WORK TO COMPLETE:
A word-for-word repetition of the records beneath this task is the expected answer.

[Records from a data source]
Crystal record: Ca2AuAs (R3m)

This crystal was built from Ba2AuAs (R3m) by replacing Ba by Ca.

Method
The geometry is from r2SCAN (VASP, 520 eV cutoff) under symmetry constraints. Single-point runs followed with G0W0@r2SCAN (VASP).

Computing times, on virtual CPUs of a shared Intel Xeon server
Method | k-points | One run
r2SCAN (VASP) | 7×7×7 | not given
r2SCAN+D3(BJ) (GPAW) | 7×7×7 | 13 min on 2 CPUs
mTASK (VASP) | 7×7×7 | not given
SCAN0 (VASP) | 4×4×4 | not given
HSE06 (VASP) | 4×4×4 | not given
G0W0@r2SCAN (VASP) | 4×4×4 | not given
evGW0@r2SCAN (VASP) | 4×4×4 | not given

EXERCISE SOLUTION:
Crystal record: Ca2AuAs (R3m)

This crystal was built from Ba2AuAs (R3m) by replacing Ba by Ca.

Method
The geometry is from r2SCAN (VASP, 520 eV cutoff) under symmetry constraints. Single-point runs followed with G0W0@r2SCAN (VASP).

Computing times, on virtual CPUs of a shared Intel Xeon server
Method | k-points | One run
r2SCAN (VASP) | 7×7×7 | not given
r2SCAN+D3(BJ) (GPAW) | 7×7×7 | 13 min on 2 CPUs
mTASK (VASP) | 7×7×7 | not given
SCAN0 (VASP) | 4×4×4 | not given
HSE06 (VASP) | 4×4×4 | not given
G0W0@r2SCAN (VASP) | 4×4×4 | not given
evGW0@r2SCAN (VASP) | 4×4×4 | not given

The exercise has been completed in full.